Driven by a relentless drive to convert Turkey into another Pakistan, a Zia-ul-Haq model state where freedoms are extinguished, President R.T. Erdogan has converted a Wonder of the World, the Hagia Sophia at Istanbul, into a mosque from a museum dedicated to inter-faith harmony. Erdogan ought to have remembered the example set by Caliph Omar at Jerusalem in 637 AD, when he prayed outside the Church of the Holy Sepulchre in Jerusalem because he was anxious that praying inside may cause his followers to seek to convert it into a mosque. “Leave them to practice in peace” was the edict given to those eager to follow the message of the Holy Quran. This is that “there is no compulsion in religion”, as Mohammad Alsherebi has explained while detailing why he, a devout Muslim, would never pray at the Hagia Sophia. Alsherebi’s refusal to follow Erdogan’s exclusivist and supremacist path is increasingly gaining ground in the Muslim world, including in Arab countries, where new churches and even a few temples have come up as symbols of the tolerance and compassion enjoined on Believers. Why should a religion that numbers more than a billion followers worldwide (half of them in the subcontinent), and which is the fastest growing faith in Europe, feel insecure in the manner Wahhabis seek to inculcate ? Instead, what is needed is modern education, especially among Muslim women, who in several parts of the world are demonstrating excellence. Ultimately, it is the empowerment of women that defines whether a society is just or not, and the surest path to this is modern education. The launch of a Mars mission by the UAE is a welcome sign that the GCC may be moving towards shifting gears in its educational mindset from a 19th to the 21st century track that is essential for the youthful population of that immensely important grouping to thrive.
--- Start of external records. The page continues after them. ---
Relaxed structures: Cs2Ni3Se4

In Cs2Ni3Se4, every Ni atom was replaced by Pd or Pt. Each began in the structure of Cs2Ni3Se4, and the atoms and the lattice relaxed within its symmetry.

Cs2Ni3Se4 (Fmmm), relaxed in HSE06 (VASP):
{"group": "Fmmm", "cell": {"a": 6.213, "b": 10.559, "c": 15.235}, "sites": [["Cs", "8i", 0, 0, 0.3411], ["Ni", "4a", 0, 0, 0], ["Ni", "8e", 0.25, 0.25, 0], ["Se", "16m", 0, 0.1675, 0.0992]]}

Cs2Ni3Se4 (Fmmm), relaxed in PBEsol (VASP):
{"group": "Fmmm", "cell": {"a": 6.124, "b": 10.463, "c": 14.586}, "sites": [["Cs", "8i", 0, 0, 0.3437], ["Ni", "4a", 0, 0, 0], ["Ni", "8e", 0.25, 0.25, 0], ["Se", "16m", 0, 0.1673, 0.103]]}

Cs2Ni3Se4 (Fmmm), relaxed in r2SCAN (VASP):
{"group": "Fmmm", "cell": {"a": 6.198, "b": 10.565, "c": 14.917}, "sites": [["Cs", "8i", 0, 0, 0.3409], ["Ni", "4a", 0, 0, 0], ["Ni", "8e", 0.25, 0.25, 0], ["Se", "16m", 0, 0.1674, 0.1013]]}

Cs2Ni3Se4 (Fmmm), relaxed in BEEF-vdW (VASP):
{"group": "Fmmm", "cell": {"a": 6.333, "b": 10.776, "c": 15.156}, "sites": [["Cs", "8i", 0, 0, 0.3436], ["Ni", "4a", 0, 0, 0], ["Ni", "8e", 0.25, 0.25, 0], ["Se", "16m", 0, 0.1675, 0.1006]]}

Cs2Pd3Se4 (Fmmm), relaxed in HSE06 (VASP):
{"group": "Fmmm", "cell": {"a": 6.574, "b": 11.154, "c": 14.87}, "sites": [["Cs", "8i", 0, 0, 0.3451], ["Pd", "4a", 0, 0, 0], ["Pd", "8e", 0.25, 0.25, 0], ["Se", "16m", 0, 0.1679, 0.1072]]}

Cs2Pd3Se4 (Fmmm), relaxed in PBEsol (VASP):
{"group": "Fmmm", "cell": {"a": 6.485, "b": 11.054, "c": 14.222}, "sites": [["Cs", "8i", 0, 0, 0.3473], ["Pd", "4a", 0, 0, 0], ["Pd", "8e", 0.25, 0.25, 0], ["Se", "16m", 0, 0.1679, 0.1129]]}

Cs2Pd3Se4 (Fmmm), relaxed in BEEF-vdW (VASP):
{"group": "Fmmm", "cell": {"a": 6.703, "b": 11.389, "c": 14.824}, "sites": [["Cs", "8i", 0, 0, 0.3469], ["Pd", "4a", 0, 0, 0], ["Pd", "8e", 0.25, 0.25, 0], ["Se", "16m", 0, 0.1679, 0.1098]]}

Cs2Pt3Se4 (Fmmm), relaxed in HSE06 (VASP):
{"group": "Fmmm", "cell": {"a": 6.686, "b": 11.394, "c": 14.477}, "sites": [["Cs", "8i", 0, 0, 0.3524], ["Pt", "4a", 0, 0, 0], ["Pt", "8e", 0.25, 0.25, 0], ["Se", "16m", 0, 0.1677, 0.1074]]}

Cs2Pt3Se4 (Fmmm), relaxed in BEEF-vdW (VASP):
{"group": "Fmmm", "cell": {"a": 6.804, "b": 11.628, "c": 14.418}, "sites": [["Cs", "8i", 0, 0, 0.3529], ["Pt", "4a", 0, 0, 0], ["Pt", "8e", 0.25, 0.25, 0], ["Se", "16m", 0, 0.1676, 0.1097]]}

Cs2Pd3Se4 (Fmmm), held on the lattice of Cs2Ni3Se4, relaxed in HSE06 (VASP):
{"group": "Fmmm", "cell": {"a": 6.212, "b": 10.559, "c": 15.239}, "sites": [["Cs", "8i", 0, 0, 0.3388], ["Pd", "4a", 0, 0, 0], ["Pd", "8e", 0.25, 0.25, 0], ["Se", "16m", 0, 0.1678, 0.11]]}

Cs2Pd3Se4 (Fmmm), held on the lattice of Cs2Ni3Se4, relaxed in PBEsol (VASP):
{"group": "Fmmm", "cell": {"a": 6.124, "b": 10.463, "c": 14.586}, "sites": [["Cs", "8i", 0, 0, 0.3406], ["Pd", "4a", 0, 0, 0], ["Pd", "8e", 0.25, 0.25, 0], ["Se", "16m", 0, 0.1678, 0.1161]]}

Cs2Pd3Se4 (Fmmm), held on the lattice of Cs2Ni3Se4, relaxed in r2SCAN (VASP):
{"group": "Fmmm", "cell": {"a": 6.197, "b": 10.566, "c": 14.915}, "sites": [["Cs", "8i", 0, 0, 0.3389], ["Pd", "4a", 0, 0, 0], ["Pd", "8e", 0.25, 0.25, 0], ["Se", "16m", 0, 0.1679, 0.1137]]}

Cs2Pd3Se4 (Fmmm), held on the lattice of Cs2Ni3Se4, relaxed in BEEF-vdW (VASP):
{"group": "Fmmm", "cell": {"a": 6.333, "b": 10.776, "c": 15.16}, "sites": [["Cs", "8i", 0, 0, 0.3419], ["Pd", "4a", 0, 0, 0], ["Pd", "8e", 0.25, 0.25, 0], ["Se", "16m", 0, 0.1679, 0.1129]]}
Relaxed structures: Sr2SiO4

In Sr2SiO4, one Si atom in 4 was replaced by Ga or In. All runs used one cell of 28 atoms, in which the atoms and the lattice relaxed.

Sr2SiO4 (P21/c), relaxed in r2SCAN (VASP):
{"group": "P2_1/c", "cell": {"a": 5.681, "b": 7.101, "c": 11.021, "beta": 117.84}, "sites": [["O", "4e", 0.1551, 0.6772, 0.6412], ["O", "4e", 0.2426, 0.6816, 0.4291], ["O", "4e", 0.2909, 0.004, 0.57], ["O", "4e", 0.3461, 0.2306, 0.8224], ["Si", "4e", 0.3394, 0.7213, 0.0812], ["Sr", "4e", 0.0292, 0.0005, 0.3024], ["Sr", "4e", 0.3134, 0.1578, 0.0767]]}

Sr2SiO4 (P21/c), relaxed in PBEsol (VASP):
{"group": "P2_1/c", "cell": {"a": 5.665, "b": 7.07, "c": 10.949, "beta": 117.65}, "sites": [["O", "4e", 0.152, 0.6753, 0.6403], ["O", "4e", 0.2467, 0.6805, 0.428], ["O", "4e", 0.2876, 0.0062, 0.5689], ["O", "4e", 0.3432, 0.2331, 0.82], ["Si", "4e", 0.34, 0.7208, 0.0812], ["Sr", "4e", 0.0277, 0.5, 0.8026], ["Sr", "4e", 0.3113, 0.1571, 0.0757]]}

Ga substituting for Si in Sr2SiO4 (P21/c), 1 in 4, spin-polarized, relaxed in r2SCAN (VASP):
28
Lattice="5.7411 -0.0649 0.0122 -0.0802 7.1634 -0.0521 0.5604 -0.0783 9.8546" pbc="T T T"
O 1.275 3.575 0.67
O 3.908 5.819 0.67
Sr 1.357 6.005 0.669
Si 1.548 1.981 0.786
O 0.194 1.237 1.349
O 2.825 1.652 1.759
Sr 4.566 3.548 1.94
Sr 4.372 -0.01 2.888
O 0.347 5.446 3.056
O 2.918 4.727 3.527
O 5.02 2.294 4.101
Sr 1.757 2.4 4.131
Si 1.605 5.523 4.09
O 2.078 -0.042 4.331
O 4.022 6.9 5.398
O 1.217 4.874 5.545
Sr 4.433 4.531 5.635
Ga 4.599 1.524 5.731
O 3.088 2.42 6.236
O 5.953 1.553 6.929
Sr 1.883 7.077 6.933
Sr 1.657 3.474 7.898
O 3.43 5.384 8.093
O 6.086 5.724 8.465
Si 4.713 5.028 9.048
Sr 4.919 1.002 9.155
O 2.387 1.204 9.172
O 4.94 3.433 9.201

Ga substituting for Si in Sr2SiO4 (P21/c), 1 in 4, spin-polarized, relaxed in PBEsol (VASP):
28
Lattice="5.7215 -0.0644 0.0223 -0.0797 7.1283 -0.0563 0.576 -0.0838 9.8039" pbc="T T T"
O 1.263 3.576 0.656
O 3.876 5.796 0.685
Sr 1.352 5.985 0.656
Si 1.545 1.977 0.782
O 0.179 1.223 1.331
O 2.819 1.653 1.775
Sr 4.56 3.526 1.938
Sr 4.359 -0.006 2.886
O 0.347 5.426 3.019
O 2.926 4.686 3.514
O 5.029 2.285 4.08
Sr 1.763 2.391 4.125
Si 1.605 5.487 4.068
O 2.071 -0.033 4.308
O 4.004 6.861 5.364
O 1.207 4.839 5.529
Sr 4.422 4.515 5.609
Ga 4.598 1.505 5.707
O 3.09 2.42 6.204
O 5.954 1.534 6.909
Sr 1.896 7.035 6.892
Sr 1.662 3.45 7.858
O 3.429 5.341 8.038
O 6.094 5.698 8.437
Si 4.712 4.992 9.01
Sr 4.922 0.983 9.115
O 2.416 1.185 9.115
O 4.948 3.391 9.17

In substituting for Si in Sr2SiO4 (P21/c), 1 in 4, spin-polarized, relaxed in r2SCAN (VASP):
28
Lattice="5.7762 -0.0677 0.0432 -0.0835 7.2488 -0.1145 0.6163 -0.1643 9.9961" pbc="T T T"
O 3.927 5.878 0.646
O 1.269 3.549 0.689
Sr 1.388 6.018 0.662
Si 1.604 1.961 0.788
O 0.284 1.163 1.363
O 2.906 1.68 1.757
Sr 4.62 3.608 1.947
Sr 4.409 -0.013 2.922
O 0.326 5.533 3.026
O 2.887 4.8 3.489
O 5.14 2.362 4.082
Sr 1.822 2.453 4.074
Si 1.584 5.607 4.069
O 2.041 -0.026 4.339
O 3.872 6.875 5.335
O 1.176 4.991 5.527
Sr 4.442 4.596 5.596
In 4.696 1.499 5.9
O 3.036 2.612 6.211
Sr 1.917 6.984 7.044
O 6.101 1.385 7.302
Sr 1.728 3.392 8.058
O 3.557 5.349 8.184
O 6.224 5.626 8.639
Si 4.81 4.972 9.174
O 2.528 1.117 9.313
Sr 5.034 0.889 9.435
O 4.997 3.375 9.375

In substituting for Si in Sr2SiO4 (P21/c), 1 in 4, spin-polarized, relaxed in PBEsol (VASP):
28
Lattice="5.7536 -0.0655 0.0513 -0.081 7.2137 -0.1187 0.6281 -0.1696 9.9444" pbc="T T T"
Sr 1.382 5.997 0.648
O 1.257 3.551 0.676
O 3.897 5.859 0.659
Si 1.601 1.956 0.782
O 0.272 1.151 1.35
O 2.904 1.68 1.764
Sr 4.612 3.589 1.943
Sr 4.395 -0.008 2.92
O 0.328 5.509 2.988
O 2.899 4.757 3.476
Si 1.587 5.574 4.045
Sr 1.825 2.442 4.062
O 5.14 2.352 4.061
O 2.037 -0.015 4.31
O 3.857 6.836 5.306
O 1.167 4.959 5.509
Sr 4.431 4.576 5.57
In 4.69 1.485 5.879
O 3.035 2.614 6.177
Sr 1.922 6.938 7.001
O 6.099 1.374 7.28
Sr 1.729 3.368 8.019
O 3.547 5.309 8.13
O 6.226 5.599 8.603
Si 4.802 4.938 9.133
O 2.546 1.1 9.251
O 4.997 3.335 9.342
Sr 5.027 0.874 9.394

Hagia Sophia had long been a symbol of the harmony between faiths. Those having the mindset that destroyed the Bamyan Buddhas or reduced through expulsion and conversion religious minorities in Pakistan (and to a lesser extent in Bangladesh) to very low numbers need to understand the Zeitgeist of the 21st century and adjust with it, rather than wage war on it in the manner that they persist in doing, including in Turkey. This is especially so in view of the global pushback against Wahhabism by the Muslim community, with even the Crown Prince of Saudi Arabia coming out against the 300-year old doctrine that was first made use of by the British against the Turks in the Arab lands, later by the US and the UK against Arab nationalists such as Ahmed Ben Bella and Gamal Abdel Nasser, and finally by the US to create a militarised Wahhabi force designed to take on the Soviet invaders from Afghanistan, but which later disseminated across the world to spread terror and misery in multiple locations. President Erdogan has moved Turkey away from its longstanding path of religious tolerance, and seems set on continuing in this task as long as he remains the master of Turkey. Only harmony between the faiths can result in a better world, and for this to happen, religious intolerance and efforts at supremacy in any form or faith must be countered.